Mr. Hyde briefly appears in his civilian identity, the dapper-looking Dr. Calvin Zabo. Later in the same scene, Hyde explains to Cobra that, while he was frozen in CAPTAIN AMERICA #252, he survived through his sheer desire for revenge on his former partner for betraying him. Cobra's irrational fear of Hyde will last well into the eighties as he becomes a member of the Serpent Society in Mark Gruenwald's decade-long CAPTAIN AMERICA run.

Uncle Rog Speaks: "I wasn't as smart or as clever as Pete, but I could take more time to think up the words that would come out of his mouth on the spur of the moment. As Spider-Man, he would do or say anything and get away with it. Wearing that mask made him sort of like a nicer version of those guys who post rude comments on the internet." -- COMICS CREATORS ON SPIDER-MAN, Titan Books, 2004
The Spider's Web: Rave reviews for issue 227, which brought us the second half of the Black Cat story. Fans are also glad to see Jean DeWolff back in Spider-Man's life, and a couple correspondents even have favorable things to say about Galvagno, the mobster the Black Cat tried to rob. The letter column ends with "Lovely" Linda Grant, Jim Shooter's former secretary and Tom DeFalco's new assistant, introducing herself to readers.

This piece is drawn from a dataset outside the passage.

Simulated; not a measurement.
{"formula": "Sr5SnTe6", "space_group": "C2/m", "property": "relaxed structure and formation energy", "method": {"name": "r²SCAN+rVV10", "program": "dft", "known_error": "On compounds with a large volume per atom in our tests, it missed measured formation enthalpies by 0.06 eV per atom and volumes by 1.7% on average. Its competing phases and elements may have used any of our builds. Put on one zero, their energies agreed within 0.13 meV per atom in nine of ten, but about one magnetic run in fifty ended in another state."}, "notes": ["A learned potential took the relaxation's first steps, and DFT finished it. No distortion of lower symmetry was looked for, except any that an order of spins or orbitals brings, so the crystal may be unstable against one.", "The values with spin–orbit coupling rest on a further run, with no atom moved. All the others leave it out.", "The hull is built from a list of measured and predicted phases of these elements, in the same method. Most of those were relaxed by a learned potential and then loosely by DFT, which in a few left the potential's cell as it was.", "A label such as Sr1 counts that element's sites, in the structure's order.", "The formation energy is relative to fcc Sr (ferromagnetic in r²SCAN+rVV10, unlike the real metal; the moments lower that metal by about 8 meV per Sr atom), grey Sn and trigonal Te.", "Our list of phases has no other structure of this formula, so none was compared.", "The gap in r²SCAN+rVV10 is typically 20 to 30% too narrow, by our tests."], "structure": {"cell": {"a": 8.113, "b": 14.05, "c": 8.114, "beta": 109.47}, "sites": [["Sr", "2a", 0, 0, 0], ["Sr", "4g", 0, 0.333, 0], ["Sr", "4h", 0, 0.1665, 0.5], ["Sn", "2d", 0, 0.5, 0.5], ["Te", "4i", 0.2551, 0, 0.7461], ["Te", "8j", 0.2456, 0.3364, 0.7462]], "relaxed_in": "r²SCAN+rVV10", "before_relaxation": {"source": "a calculated one from the Alexandria database", "space_group": "C2/m", "cell": {"a": 8.185, "b": 14.175, "c": 8.182, "beta": 109.49}, "sites": [["Sr", "2a", 0, 0, 0], ["Sr", "4g", 0, 0.3334, 0], ["Sr", "4h", 0, 0.1666, 0.5], ["Sn", "2d", 0, 0.5, 0.5], ["Te", "4i", 0.2549, 0, 0.7459], ["Te", "8j", 0.2458, 0.3364, 0.7464]]}}, "values": {"formation_energy_eV_per_atom": -1.724, "energy_above_hull_meV_per_atom": 24, "cohesive_energy_eV_per_atom": 4.07, "band_gap_eV": 2.12, "gap_is_direct": false, "least_direct_gap_eV": 2.4, "density_g_per_cm3": 5.04, "volume_Å3_per_atom": 36.33, "magnetic_order": "none", "formation_energy_with_spin_orbit_eV_per_atom": -1.714, "band_gap_with_spin_orbit_eV": 2.07, "least_direct_gap_with_spin_orbit_eV": 2.33, "dimensions_of_bonding": 3, "is_polar": false, "nearest_neighbours_Å": {"Sn–Te": 3.25, "Sr–Te": 3.31}, "neighbours": {"Sr1": "6 Te (4 at 3.31 and 2 at 3.37 Å) [SrTe₆ octahedron]", "Sr2": "6 Te (4 at 3.31 and 2 at 3.37 Å) [SrTe₆ octahedron]", "Sr3": "6 Te at 3.32 Å [SrTe₆ octahedron]", "Sn": "6 Te at 3.25 Å [SnTe₆ octahedron]", "Te1": "1 Sn at 3.25 Å and 5 Sr (2 at 3.31, 2 at 3.32 and 1 at 3.37 Å)", "Te2": "1 Sn at 3.25 Å and 5 Sr (2 at 3.31, 2 at 3.32 and 1 at 3.37 Å)"}, "lowest_mixture_of_other_formulas": [{"formula": "SrTe", "space_group": "Fm-3m", "share_of_atoms": 0.833, "formation_energy_eV_per_atom": -2.04, "structure_is_from": "the Materials Project"}, {"formula": "SnTe", "space_group": "Fm-3m", "share_of_atoms": 0.167, "formation_energy_eV_per_atom": -0.283, "structure_is_from": "the Materials Project"}], "energy_above_that_mixture_meV_per_atom": 24}, "notes_on_the_results": {"notes": ["Through their 6 Te, Sr1 and Sr2 each share edges with 10 Sr and 2 Sn, and corners with 4 Sr (Sr–Te–Sr 178°) and 2 Sn. Through its 6 Te, Sr3 shares edges with 9 Sr and 3 Sn, and corners with 6 Sr (Sr–Te–Sr 178°). Through its 6 Te, Sn shares edges with 12 Sr, and corners with 6 Sr.", "The relaxed crystal is itself among the listed phases, one from Alexandria.", "No moments survive from a start with parallel spins.", "The band gap is indirect, from a point near k = (0.25, 0, 0.25) to the zone-boundary point k = (0.5, 0.5, −0.5). The least direct gap lies at the zone-boundary point k = (0, 1, 0). Here k is in the reciprocal axes of the conventional cell."]}, "run_times": {"relaxation_and_ground_state": ["The learned potential PET-MAD, first guess at the structure, which DFT may not use (12 atoms): 15 s on 4 vCPUs (AMD EPYC).", "r²SCAN+rVV10 single point, 2 runs (12 atoms): 14 s (16 k-points) and 17 s (3×3×3 k-mesh, spin-polarised) on 4 vCPUs (AMD EPYC).", "r²SCAN+rVV10 relaxation, 2 runs (12 atoms): 9 s (3×3×3 k-mesh, 5 steps) and 13 s (96 k-points, 2 steps) on 16 vCPUs (AMD EPYC).", "r²SCAN+rVV10 single point with band energies, 2 runs (12 atoms, 3×3×3 k-mesh): 11 s (bands at 93 k-points) and 14 s (bands at 76 k-points) on 16 vCPUs (AMD EPYC).", "r²SCAN+rVV10+SOC single point with band energies (12 atoms, 16 k-points, bands at 11 k-points): 17 s on 16 vCPUs (AMD EPYC).", "Together these used 20 vCPU-minutes."]}}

Also On Sale This Month: Silvermane strikes in PETER PARKER #70. Spider-Man joins forces with his old pal, the Human Torch, in MARVEL TEAM-UP #121.

My Thoughts: First off, this issue feels like it was under a deadline crunch or something. The art is credited to series regulars John Romita, Jr. and Jim Mooney, but it is not in their normal smooth, polished style. Instead it's very rough and occasionally awkward-looking throughout. It clearly is Romita on pencils, but one wonders if perhaps Mooney had some uncredited assistance with his normally lovely finishes.

This is also the first of Stern's AMAZING issues to be lettered by someone other than Joe Rosen. And while Diana Albers turns in a fine effort, the consistency added by Rosen is missed. Also, on the subject of lettering, when Dr. Zabo escorts the Cobra to his penthouse, they pass Cobra's doorman, who observes that Cobra appears to be unconscious. Zabo says he drank too much and as they board the elevator, the doorman thinks that "Mr. Voorhees never struck me as the type who'd overindulge," with the word "overindulge" clearly re-lettered. I'm curious what word the original script used instead?
At any rate, now that we have the technical issues out of the way -- this is a fun story. There's some danger in having Spider-Man fight another hulking man-monster just after triumphing over Juggernaut, for fear of repetition. But Stern avoids this trap nicely. Juggernaut is an unstoppable force of nature, but through most of his encounter with Spider-Man he remained calm and collected and barely acknowledged the web-slinger's existence. This contrasts nicely with Hyde, who, while also out of Spider-Man's league on the strength scale, is more intelligent and cunning than Juggernaut and also far more prone to fits of violent rage.
In fact, it is the fits of rage which ultimately do Hyde in, as Spider-Man keeps egging him on while hopping around -- a tactic which didn't work on Juggernaut -- until Hyde finally drops his guard and allows Spidey to defeat him. The story's coda, with Cobra simply surrendering after seeing Spider-Man defeat the ex-partner he fears so much, is a genuinely funny touch.
So while there may be some concerns raised by slotting this match-up immediately after the Juggernaut story, they are addressed quite capably by Stern.